Football attendances in Europe increased by 2.6 million last season, with 14 leagues achieving their best attendance figures in more than a decade.

Figures released by Uefa, European football’s governing body, highlighted a 1.5 per cent year-on-year increase in spectator numbers at domestic and European games, with more than 170 million people attending games in 2015/16.

Around a third of that total was generated by the combined attendances of football league games in England and Germany. The English Premier League was the most popular league in Europe, with an aggregate of 13.9 million. However, the German Bundesliga – which has two fewer teams – had the highest average attendance of 43,300.

Spain’s Primera Liga, the English second-tier Championship and Italy’s Serie A completed the top five. England’s third-tier League One was the ninth most popular football league in Europe with a total attendance of 3.9 million and average gate of 7,040.
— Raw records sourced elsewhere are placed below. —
| Compound | Space group | System | Method | Remark | Result |
|---|---|---|---|---|---|
| BaCu3O4 | Cmmm | Rb substituting for Ba, 1 in 4 | GGA-PBEsol | doubtful | ΔE_sub 2.91 eV |
| IrTiSc | P31m, trigonal | W substitutional on Ti (W(Ti)), 1-in-9 replacement | GGA-PBEsol | - | DOS near E_F (about ±0.4 eV) 1.004 states/eV per atom |
| (11-20)-oriented wurtzite MnTe surface | - | 6.6 Å thick layer | DFT-LDA | not the ground state | net spin moment 2.44 μ_B/atom |
| Cu2Pd10ReTi3 | Pmmm, orthorhombic | - | r²SCAN | doubtful: it includes the strain energy of another functional's geometry | energy of mixing ΔE_mix (reference states: Ti2Pd5Cu and Re2Pd5Cu, both in space group I4/mmm) -2.482 meV per atom |
| (11-20)-oriented ordered Cd0.6Hg0.4Se surface | R3m, rhombohedral | 4.3 Å thick layer | HSEsol | - | theoretical electronic band gap 2.32 eV |
| (0001)-oriented Ga3Pt3Sc surface | R-3, rhombohedral | 11.7 Å thick layer | r²SCAN | - | DOS near E_F (about ±0.2 eV) 0.266 states/eV per atom |
| Ni2Ru3Rh | Pm, monoclinic | - | HSE | doubtful: a missing or small moment may come from starting with too little spin, or none | DOS near E_F (about ±0.4 eV) 0.821 states/eV per atom |
| FeCoPt2 | I4/mmm | (100) surface, 5.7 Å film | HSE | - | DOS near E_F (about ±0.2 eV) 0.419 states/eV per atom; spin polarization P close to the Fermi level -33.54 %; maximum spin magnetic moment on a single atom 3.661 μB |
| (10-11)-oriented NiFe4 surface | R-3m, rhombohedral | 4.2 Å thick layer | r²SCAN | - | net spin moment 2.52 μ_B/atom |
| (0 1 0)-oriented ScYLa2O6 surface | P21/c, monoclinic | 8.9 Å thick layer | r²SCAN | - | average nearest-neighbour interatomic distance 2.156 angstrom; film thickness measured between the outermost atomic centers 7.695 angstrom; shortest interatomic distance 1.983 angstrom |
| FeTi5N6 | C2/m, monoclinic | neutral Fe-on-Ti antisite (Fe(Ti)) (site 3 of 3), 36-site supercell, all Δμ = 0 relative to the elemental phases | r²SCAN | not the ground state | defect formation energy 3.87 eV |
| Mo3Mg2O8 | P63mc, hexagonal | - | HSE | doubtful: it includes the strain energy of another functional's geometry | formation energy per atom -2.20 eV per atom |
| AlIn | Pmma | - | HSE | - | DOS near E_F (about ±0.4 eV) 0.411 states/eV per atom |
| (0 0 1)-oriented NbPbF6 surface | Fm-3m, cubic | 8.8 Å thick layer | HSE | doubtful: a missing or small moment may come from starting with too little spin, or none | DOS near E_F (about ±0.2 eV) 0.682 states/eV per atom |
| TaSiP | - | (100) film, about 8 Å thick (on the ordered crystal's own axes), with Nb for the outermost Ta | PBEsol+DMFT | - | theoretical electronic band gap 0.00 eV |
| ordered Sn0.375Si0.625 | Pmm2, orthorhombic | neutral F interstitial defect (F(i)), 32 atoms per supercell | HSE | - | theoretical E_LUMO − E_HOMO 0.000 eV |
| Pb2MgSSe2 | Imm2, orthorhombic | - | DFT-LDA | - | effective mass of electrons 0.20 m_0 |
| NiAl4 | C2/m, monoclinic | - | GGA-PBEsol | - | DOS near E_F (about ±0.4 eV) 0.363 states/eV per atom |
| InAu3Cu5 | Imm2, orthorhombic | - | GGA-PBEsol | - | formation energy per atom -0.04 eV per atom |
| KBiSSe | R3m | neutral S vacancy, 28-atom cell | SG4 | - | theoretical largest E_g near the Fermi energy 0.891 eV; theoretical E_LUMO − E_HOMO 0.891 eV |
| V5W4 | I4/mmm | Ti substituting for V (8-fold site), 1 in 15 | GGA-PBEsol | - | DOS near E_F (about ±0.4 eV) 1.039 states/eV per atom |
| AgPS | Pnma | - | MS-B86bl | doubtful: it includes the strain energy of another functional's geometry | formation energy per atom -0.04 eV per atom |
| ordered Hf0.5Ti2.5N2 | P-1, triclinic | neutral missing Ti atom (v(Ti)) (site 3 of 3), 30 atoms per supercell | r²SCAN | - | mean radial displacement of the defect's first coordination shell (positive outward) 0.092 angstrom; maximum host-atom displacement Δr_max 0.155 angstrom |
| (1 1 0)-oriented PtRhGe surface | F-43m, cubic | 4.1 Å thick layer | GGA-PBEsol | - | WF 5.17 eV |
| MnAl | Pm-3m | W substituting for Al, 12.5% W | r²SCAN | - | lattice parameter a 3.047 angstrom; mean distance between the dopant and its 8 nearest neighbours 2.634 angstrom; relative change in volume per atom 2.061 % |
| Cr2Ga2Se3S3 | Cm | - | r2SCAN+rVV10 | - | hole eff. mass (directional harmonic avg.) 0.632 m_0; maximum spin magnetic moment on a single atom 3.095 μB; energy of mixing ΔE_mix (reference states: CrGaSe3 and CrGaS3, both in space group Cmc21) 10.65 meV per atom |
| V2Ir9Cu | P4/mmm | neutral Ir vacancy (site 4 of 4), 48-atom cell, from the pure elements | GGA-PBEsol | - | defect formation energy 2.41 eV |
| InAu2AgSb2 | P-4m2, tetragonal | Pb substitutional on Ag (Pb(Ag)), 1-in-4 replacement | r2SCAN+SOC | doubtful: it includes the strain energy of another functional's geometry | ΔE_sub 0.19 eV |
| Ge5Si9C2 | Pmm2 | - | GGA-PBEsol | - | DOS near E_F (about ±0.4 eV) 0.065 states/eV per atom |
| MgPt4PdSb | P4/mmm | neutral Pt vacancy, 28-atom cell, from the pure elements | PET-OMAD-S (machine-learned potential) | - | defect formation energy 1.44 eV |
| Zn3Sr | Pmmn, orthorhombic | - | HSE | - | DOS near E_F (about ±0.2 eV) 0.341 states/eV per atom |
| 4H-Ge | P63/mmc | (10-11) surface, 7.6 Å film, hydrogen-capped | HSE | - | theoretical electronic band gap 1.80 eV |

FC Barcelona were the biggest draw in Europe with a total of 1.51 million spectators attending games at the Camp Nou. Manchester United, Borussia Dortmund, Real Madrid and Bayern Munich completed the top five. However, Dortmund had the highest average gate of 81,178.

Uefa said: “All eight clubs that recorded home match attendances of more than one million play in the top tier in England, Germany or Spain, and four of the top ten European leagues by total attendance were second or third-tier leagues in England, Germany and Spain, emphasising the
strength and depth of supporter interest and stadium capacity in these three traditional powerhouses.”

A total of 34 European nations saw an increase in attendances in 2015/16, with 17 decreasing. The 14 leagues that accrued their highest attendance in 10 yearswere Azerbaijan, Czech Republic, Estonia, Finland, Ireland, Israel, Northern Ireland, Luxembourg, Poland, Portugal, San Marino, Slovakia, Slovenia and Sweden.

Sweden, with a 40 per cent rise, saw the largest percentage increase in gates, while the French football league lost experienced the largest total decrease of more than 500,000.

Based on 4,900 season-to-season results, Uefa said each step up or down the league table results in an average three-per-cent increase or decrease in match attendance.

Uefa added: “There is a clear link between average attendance trends and on-pitch performance, as measured by changes in final league position. On average, moving one position up the league table added three per cent to average attendance, with each position lost resulting in an equivalent three per cent drop in attendance.

“A significant improvement or deterioration in performance (moving three places or more in the table), as seen more than 2,000 times across European leagues in the last decade, has led on average to crowds increasing by 15 per cent or decreasing by nine per cent.”